Co-scripted by Akira Sagawa, Flesh Pier seems to draw frequent inspiration from Casablanca only with the roles slightly reversed as replacement hostess Rumi (Yoko Mihara) finds herself wondering why of all the gin joints in Ginza Keizo had to walk into hers while the bar’s musician, Teruo (Teruo Hata), quite clearly in love with her himself, completes the triangular relationship. The couple even enter a Moroccan-style room while echoing Rick and Ilsa’s painful rehash of their Paris break up as Rumi tries and fails to explain why she left him on some previous occasion, Keizo remembering that she wore a white sweater and a blue coat to mimic Rick’s “the Germans wore grey, you wore blue” while the film’s ending is also hugely reminiscent of Casablanca’s “beginning of a wonderful friendship” only with additional romance. 

Nevertheless, the crime here is bigger and darker than most contemporary noir with awkward echoes of Japan’s prewar sex trafficking industry embodied by the karayuki as it becomes clear the gang’s business model relies on finding young women and luring them abroad with promises of good jobs only to force them into them sex work. Meanwhile one of the regular policemen, Hayami (Hiroshi Asami), gets a shock when he sets up a meeting with one of the call girls and is met by his own fiancée who, unbeknownst to him, has resorted to sex work in order to fund her brother’s tuition. “What else could I do?” she tearfully asks him making plain that in the difficult if improving economic environment of late 50s Japan sex work is still the only viable option for many women needing to support their families in the absence of men given persistent societal sexism which often locks them out of other kinds of well-paying jobs. Hayami perhaps understands this, drowning his sorrows with his veteran partner insisting that he’s sick of being a policeman and plans to quit only for the older man to sympathetically tell him not to give up so easily. 

Then again, Keizo’s secondary love interest Haruko (Akemi Tsukushi) is an intrepid undercover reporter posing as a model in order to bait the trafficking ring. Even so the primary drama revolves around Keizo and Rumi’s unfinished business along with her musician’s jealousy, the implication being more that her feelings for Keizo have clouded her judgement rather than reawakened a sense of moral goodness. Like many femme-fatales in post-war B-movie noir she is made to pay the ultimate price for her transgressive femininity in having firstly climbed the in-gang ladder and then damned herself in her conflicted love for the earnest Keizo even while suspecting he may be an undercover cop despite his acting like an underworld thug. These are indeed a new breed gangster much more like those seen in European and American noir rather than traditional yakuza while the environment of the Arizona is also something of a liminal space as the opening voiceover puts it in but not of Japan. 
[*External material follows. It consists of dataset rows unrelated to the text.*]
Si 6.443 8.159 0.035
H 3.054 2.03 0.342
H 9.562 1.996 0.402
H 4.608 -2.939 0.528
C 8.685 2.639 0.501
C 2.163 2.651 0.457
H 4.571 5.234 0.55
H 5.537 3.228 0.814
H 5.472 -5.008 0.888
H 8.865 -4.633 1.049
H 8.93 3.532 1.087
P 7.338 -6.452 1.326
Cl 7.38 -1.563 1.319
Cl 4.673 0.035 1.325
P 7.351 1.749 1.321
Cl 7.371 6.598 1.346
Cl 11.129 -0.007 1.37
C 6.104 2.988 1.714
C 6.079 -5.239 1.765
H 6.578 -4.334 2.128
H 6.605 3.884 2.095
H 5.432 2.597 2.48
H 5.445 -5.645 2.556
H 2.424 0.553 2.715
H 3.385 -2.085 2.799
H 8.873 0.585 2.772
H 4.401 -3.551 2.91
H 9.773 -1.977 2.914
C 1.573 1.214 2.885
C 7.993 1.214 2.917
H 4.373 4.776 2.94
C 3.636 -2.956 3.414
H 7.218 0.644 3.434
H 1.893 2.1 3.443
H 0.807 0.688 3.46
H 8.257 2.095 3.512
C 3.603 5.328 3.484
H 2.746 -3.568 3.574
H 9.205 -3.502 3.661
H 6.245 -1.631 3.85
H 6.208 6.701 3.928
H 5.104 -0.305 4.19
H 11.488 -0.2 4.294
C 5.572 -1.206 4.598
C 5.523 7.096 4.681
P 4.279 -2.394 4.998
Cl 4.374 2.533 4.968
Cl 4.182 -5.702 5.111
H 2.742 -0.588 5.115
Cl 6.986 4.162 5.122
P 4.271 5.857 5.07
Cl 6.923 -4.185 5.18
H 9.173 -0.536 5.342
H 6.131 -0.964 5.504
H -0.392 -0.827 5.574
C 2.96 -1.444 5.759
H 1.639 1.06 5.789
H 2.069 -2.061 5.882
C 9.407 -1.441 5.914
H 6.984 1.131 5.867
H 8.524 -2.079 5.996
H 2.177 1.541 5.974
Si 5.068 -4.093 6.388
Si 5.144 4.1 6.374
H 3.283 -1.091 6.741
H 8.209 2.061 6.756
H 9.737 -1.166 6.919
C 7.324 1.429 6.861
H 0.367 1.681 7.091
H 4.148 0.914 7.165
H 10.451 0.963 7.345
H 7.558 0.538 7.455
Cl 3.234 -4.048 7.644
Cl 3.289 3.991 7.575
Cl 5.969 -2.511 7.692
P 6.004 2.339 7.684
Cl 5.976 5.658 7.728
P 5.841 -5.792 7.786
C 4.733 1.12 8.062
C 4.602 -7.026 8.209
H 5.221 0.205 8.412
H -1.358 0.243 8.517
H 4.08 1.505 8.848
H 3.983 -6.652 9.027
H 1.05 3.488 9.093
H 7.522 3.503 9.138
H 1.92 -2.074 9.22
H 8.416 -2.125 9.241
C 6.618 -5.276 9.325
H 9.446 -0.669 9.308
H 2.979 -0.639 9.269
C 6.647 2.866 9.279
C 2.208 -1.195 9.807
C 8.678 -1.242 9.833
H 5.868 3.425 9.802
H 5.91 -4.653 9.877
H 0.408 2.026 9.908
H 6.916 1.981 9.867
H 1.339 -0.553 9.965
H 7.795 -0.618 9.982
H 4.775 -2.567 10.191
H 4.782 5.588 10.225
H 3.63 -3.866 10.621
H 3.632 4.287 10.633
C 4.129 -2.959 10.979
C 4.127 5.19 11.003
P 2.876 -1.731 11.39
Cl -0.927 -0.037 11.393
Cl 5.559 -0.017 11.383
Cl 9.282 1.547 11.438
Cl 2.859 1.581 11.388
P 2.871 6.416 11.412
H 1.317 -3.531 11.639
H 1.31 4.617 11.659
H 4.722 -3.181 11.868
H 4.713 4.961 11.895
H 5.577 -5.249 12.168
C 1.564 -2.64 12.227
H 5.662 2.934 12.192
C 8.013 -2.668 12.251
H 0.681 -2.008 12.345
H 7.13 -2.032 12.344
Si 3.771 0.009 12.698

One C vacancy (C23Cl16H72P8Si4, charge +3, atomic moments summing to 0.6 μB), relaxed in r2SCAN+rVV10:
123
Lattice="6.4669 -8.184 0.0126 6.4669 8.184 0.0126 -2.6906 0 12.6888" pbc="T T T"
Si 6.466 -8.159 0.03
Si 6.567 0.296 0.155
H 3.11 2.001 0.204
H 4.493 -3.017 0.443
H 9.613 2.134 0.408
C 2.268 2.649 0.454
C 8.75 2.797 0.524
H 4.571 5.323 0.616
H 5.634 -4.948 0.914
H 5.599 3.35 0.86
Cl 4.693 0.003 1.149
H 2.599 3.468 1.104
H 9.026 3.7 1.077
P 7.442 -6.459 1.313
Cl 7.369 -1.41 1.285
Cl 7.375 6.602 1.317
Cl 11.158 0.124 1.377
P 7.446 1.957 1.418
C 6.229 -5.209 1.792
C 6.143 3.133 1.782
H 6.757 -4.324 2.166
H 6.586 4.054 2.175
H 5.461 2.697 2.518
H 5.571 -5.613 2.564
H 2.453 0.395 2.641
H 4.445 -3.487 2.718
H 3.413 -2.024 2.719
H 8.925 0.652 2.76
C 1.699 1.156 2.849
H 4.421 4.806 2.842
H 9.86 -1.925 2.859
C 8.098 1.335 2.966
C 3.698 -2.921 3.28
H 2.816 -3.543 3.445
H 2.165 2.006 3.357
C 3.658 5.351 3.401
H 9.245 -3.466 3.545
H 0.914 0.73 3.48
H 7.302 0.808 3.498
H 8.447 2.175 3.57
H 6.36 -1.588 3.755
H 6.226 6.708 3.844
H 5.159 -0.311 4.057
H 11.539 -0.199 4.299
C 5.655 -1.188 4.489
C 5.576 7.08 4.643
P 4.399 -2.418 4.851
Cl 4.116 -5.587 5.036
P 4.326 5.832 4.999
Cl 4.178 2.614 5.085
Cl 7.125 4.067 5.061
Cl 7.189 -4.577 5.238
H 2.685 -0.811 5.204
H 6.175 -0.918 5.408
H 9.208 -0.613 5.386
H -0.299 -0.886 5.521
C 3.101 -1.626 5.808
H 8.558 -2.199 5.887
C 9.441 -1.555 5.898
H 6.864 1.046 5.938
H 2.307 -2.341 6.041
Si 5.349 -4.139 6.076
Si 5.366 4.087 6.177
H 1.566 1.023 6.619
H 3.524 -1.228 6.731
H 8.108 1.998 6.764
H 9.724 -1.364 6.935
C 7.218 1.387 6.915
H 2.075 3.662 7.048
H 10.434 0.749 7.114
H 4.1 0.868 7.083
H -0.745 0.53 7.325
H 1.569 0.824 7.341
Cl 5.935 -2.569 7.522
H 7.448 0.524 7.55
P 5.894 2.338 7.69
Cl 5.85 5.583 7.695
C 4.807 -7.231 7.763
P 5.034 -5.471 7.958
C 4.607 1.124 8.013
Cl 2.793 3.998 8.072
Cl 3.209 -4.743 8.416
H 5.1 0.242 8.436
H 3.892 1.517 8.737
H 4.652 -7.649 8.765
H 1.832 -2.133 9.023
H 0.598 2.402 9.082
H 2.98 -0.765 9.201
H 7.165 3.681 9.241
H 9.294 -0.643 9.299
C 6.433 2.877 9.319
C 6.115 -5.306 9.37
H 8.1 -1.971 9.382
H 6.302 -4.268 9.635
C 2.162 -1.313 9.675
C 8.525 -1.115 9.915
H 1.318 -0.647 9.874
H 6.86 2.029 9.864
H 5.555 3.251 9.854
H 4.699 -2.772 10.15
H 7.748 -0.382 10.136
H 4.604 5.598 10.139
H 5.672 -5.88 10.193
H 3.484 4.325 10.735
H 3.795 -4.095 10.993
C 4.15 -3.058 11.049
C 4.011 5.25 10.987
P 2.735 -1.99 11.221
Cl -0.916 -0.07 11.329
Cl 5.378 -0.058 11.349
Cl 2.901 -6.541 11.403
Cl 2.863 1.612 11.413
P 2.799 6.506 11.446
H 1.191 -3.725 11.612
H 7.7 -3.457 11.76
H 4.669 5.075 11.841
H 4.789 -2.937 11.926
C 1.433 -2.787 12.13
H 5.63 -5.116 12.237
H 0.558 -2.133 12.195
H 5.678 3.077 12.227
C 7.969 -2.565 12.337
H 7.099 -1.92 12.48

While nowhere near as lurid as some of Ishii’s later work, Flesh Pier is certainly daring for the time period in the griminess with which it depicts the successor to the red light districts along with its air of forbidden allure even while its club scenes are in keeping with those found in other contemporary gangster tales if lent a little more realism in the immediacy with which Ishii shoots them making full use of documentary-style handheld. Expressing a degree of anxiety as regards Japan’s increasingly global outlook along with that of increasing social change, Flesh Pier is formally daring from the young Ishii artfully playing with classic noir while fully embracing the transgressive thrills of B-movie crime.